Spinks stayed with Barnes until he went into the Marines. He did odd jobs around the hotel. Sometimes Barnes gave him pocket money. Two days a week Spinks worked for a Manpower-type organization. It is Barnes' contention that he spent vast sums of money on Spinks.

Spinks was paid $320,000 for the Ali fight. Barnes received $96,000, "and I'm still in the hole," he says.

"Look, the dispute is between Spinks and Barnes," says Lewis. "It's got nothing to do with me, and nothing to do with Bob Arum. But I've got to say this: the only time you ever see Mitt Barnes is when he shows up to collect his 30%."

Barnes says that this is indeed true—but only because the Top Rank people are keeping him from seeing Spinks. "I get the feeling that everybody but me is managing him," Barnes says. "They refuse to let me talk to Leon, or let Leon talk to me. They are trying to steal him from me. But the only way they are going to get him is if the Supreme Court says they can have him."

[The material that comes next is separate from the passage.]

## low-density amorphous structure of InGaZnO4 at 4.75 grams per cubic centimetre, Ga atom (bonded to 4 O; 3.36 Å from the defect) at an O vacancy (charge 0; the missing O was bonded to 2 In and 1 Ga; nearest metals In at 1.5 Å, Ga at 1.9 Å, Zn at 3.0 Å, In at 3.1 Å and Ga at 3.4 Å)
DFT-r2SCAN results
remark: such values missed their lab check; a learned potential made the glass; includes a lasting rearrangement of the glass
C_Q (e²qQ/h) of ⁷¹Ga: -15.6 MHz
electric field gradient asymmetry parameter: 0.36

Spinks did not express concern over the Barnes contract until after Michael signed a contract with Top Rank last February. Because he doesn't have a manager, Mike keeps everything he earns. "I guess it started the first time they came in together to get paid," Lewis says. "Mike got 100% of his money. But when we paid Leon, Barnes' 30% had been deducted. He looked at Mike's pile, and then he looked at his pile, and then he said, 'Why the hell am I giving this guy all my money? He doesn't do anything.' "

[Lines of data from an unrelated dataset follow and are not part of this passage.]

{"compound": "NiZn6", "space_group": "Cmcm", "system": "Al substituting for Zn (next to 2 Ni and 7 Zn), 1 in 24", "method": "HISS", "density of states within about 0.4 eV of the Fermi energy [states/eV per atom]": 0.189}
{"compound": "tetragonal hafnium copper germanide HfCuGe₂(101)", "space_group": "P4/nmm, No. 129", "system": "film 6.9 angstroms in thickness", "method": "r²SCAN", "density of states within about 0.2 eV of the Fermi energy [states/eV per atom]": 0.562}
{"compound": "HfTaC2", "space_group": "P4/nmm", "method": "r²SCAN+SOC", "remark": "doubtful: it includes the strain energy of another functional's geometry", "enthalpy of formation [eV/atom]": -0.9}
{"compound": "Ti6ZnAs2", "space_group": "P-62m", "system": "(10-10) surface, 17.8 Å film", "method": "LDA", "density of states within about 0.2 eV of the Fermi energy [states/eV per atom]": 1.062}
{"compound": "monoclinic Si₈CGe₇", "space_group": "Cm, No. 8", "system": "B-on-Si substitution (B_Si) (site 6 of 6), 1 out of 24", "method": "r²SCAN", "lattice parameter along the a axis [Å]": 12.52, "b-axis lattice constant [Å]": 7.551, "c lattice constant [Å]": 9.039, "average distance from the dopant atom to the nearest neighboring atom [Å]": 1.772, "ΔV/V (per-atom volumes) [%]": -1.694}
{"compound": "ZrPtPd4", "space_group": "F-43m", "method": "TM", "density of states within about 0.4 eV of the Fermi energy [states/eV per atom]": 0.653}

There has been daily talk of a pending settlement. Barnes says that he doesn't want one. Top Rank says it hasn't offered one. On Feb. 20, Barnes told the St. Louis Post-Dispatch that he had been offered $1.5 million by an attorney for Spinks and Top Rank to buy him out. Later, however, Barnes said he had received many offers, some of them for more than $1 million, but that none of them had come from Top Rank. The only thing that is certain is that several people want to manage the world heavyweight champion. So does Barnes. "I'll even give back my 30% just to stay with the kid," he says.

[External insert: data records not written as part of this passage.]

First-principles data

- hexagonal GaP: PBEsol+D3(BJ) bulk modulus K 86 GPa [experiment: GaP (zincblende, F-43m): bulk modulus 88 GPa]
- tetragonal PdO [P4$_2$/mmc]: PBE bulk modulus K 158 GPa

{"formula": "hexagonal Nb12CrGa5C6", "sg": "P-62m, #189", "xc": "r²SCAN", "mass density [g/cm³]": 7.56, "ΔE vs. competing phases [meV atom⁻¹]": 50, "energy of cohesion [eV per atom]": 6.39, "DOS at the Fermi level [per eV per atom]": 0.40}
{"formula": "tetragonal CrTi2Te2", "sg": "I4/mmm, #139", "xc": "r²SCAN", "mass density [g/cm³]": 5.97, "ΔE vs. competing phases [meV atom⁻¹]": 236, "energy of cohesion [eV per atom]": 3.90, "DOS at the Fermi level [per eV per atom]": 0.64}
{"formula": "LuFeSi", "sg": "Pnma", "xc": "r²SCAN", "enthalpy of formation [eV per atom]": -0.55}
{"formula": "CsLiCl2", "sg": "P3121", "xc": "PBE0", "net magnetic moment μ [μB/atom]": 0.00}
{"formula": "cubic V2Mn6Ru16CuAl6Si", "sg": "Fm-3m, #225", "xc": "r²SCAN", "theoretical band gap E_g [eV]": 0.00}
{"formula": "monoclinic NiHfSe4", "sg": "P2/m, #10", "xc": "r2SCAN+rVV10", "enthalpy of formation [eV per atom]": -0.87}
{"formula": "Nd2Tb4O9", "sg": "C2/m", "xc": "r²SCAN", "mean atomic volume [Å^3/atom]": 14.6}
{"formula": "orthorhombic LaYNiS5", "sg": "Pmc2_1, #26", "xc": "r2SCAN+rVV10", "enthalpy of formation [eV per atom]": -1.62}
monoclinic lithium peroxide (110) (C2/m), terminated by Li over O, from the bulk band edges by HSE06 -> EA 0.49 eV
In0.75Al1.25O3 (R-3c), random alloy by HSE06 -> computed band gap including spin-orbit coupling 4.63 eV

First-principles data

## otherwise H-passivated Si(001)-2×1 surface with non-rebonded SB steps, reaction SiH2CH3* + H* → SiH2* + CH4(g) (elimination from an adsorbed fragment; the group's CH3 leaves with the other site's H) at two neighbouring atoms of a step's edge (Si-SiH2CH3 and Si-H), slab model with a 4.73 nm² lateral cell
HSE06-D3(BJ)//r2SCAN+rVV10 results
remark: not checked against measurements; the path's product lies well above the lowest
backward barrier from the adsorbed products: 0.78 eV

## α-quartz SiO2(0001) with 9.7 geminal silanols per nm², etch step (*O)2SiF2 + HF(g) + HF(g) → (*O)SiF3 + *OH + HF(g) (HF breaking the Si-O back bond, with a second HF as the proton's relay), 1.44 nm² cell
RPBE//r2SCAN+rVV10 results
remark: r2SCAN+rVV10 missed its lab check on barriers; a higher saddle may lie on the way; the saddle covers only a later part of the step; the saddle covers only part of the step
backward barrier from the adsorbed product state: 0.69 eV

## Ga dangling bond with two As and one O back-bond near the Al2O3/Ga-terminated GaAs(001) interface, 0.8 Å into the GaAs from interface 1, the upper cation-terminated (001) face of GaAs against Al2O3, total charge +1, reaction: Ga-H + H in a bond of the channel → bare Ga + H2
HISS results
remark: one path at one site in one model; the bonds that change differ from those named; not checked against measurements
E_a,rev: 1.26 eV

The day after he signed Spinks, Lewis appeared in the offices of Barry Frank, the head of sports at CBS. The network would be glad to telecast the Olympic champ's first pro fight in Las Vegas on Jan. 15, Frank said.

At about the same time, Spinks had returned to his Marine base in Virginia to seek an early discharge on the basis of financial hardships at home. He got the release, and disappeared.

Lewis now had a fight and no fighter. He called Barnes, who said he had no idea where Spinks might be. Lewis called CBS, offering Earnie Shavers as a substitute. Frank told him no Spinks, no show. "We want the kid with the gold medal," Frank said.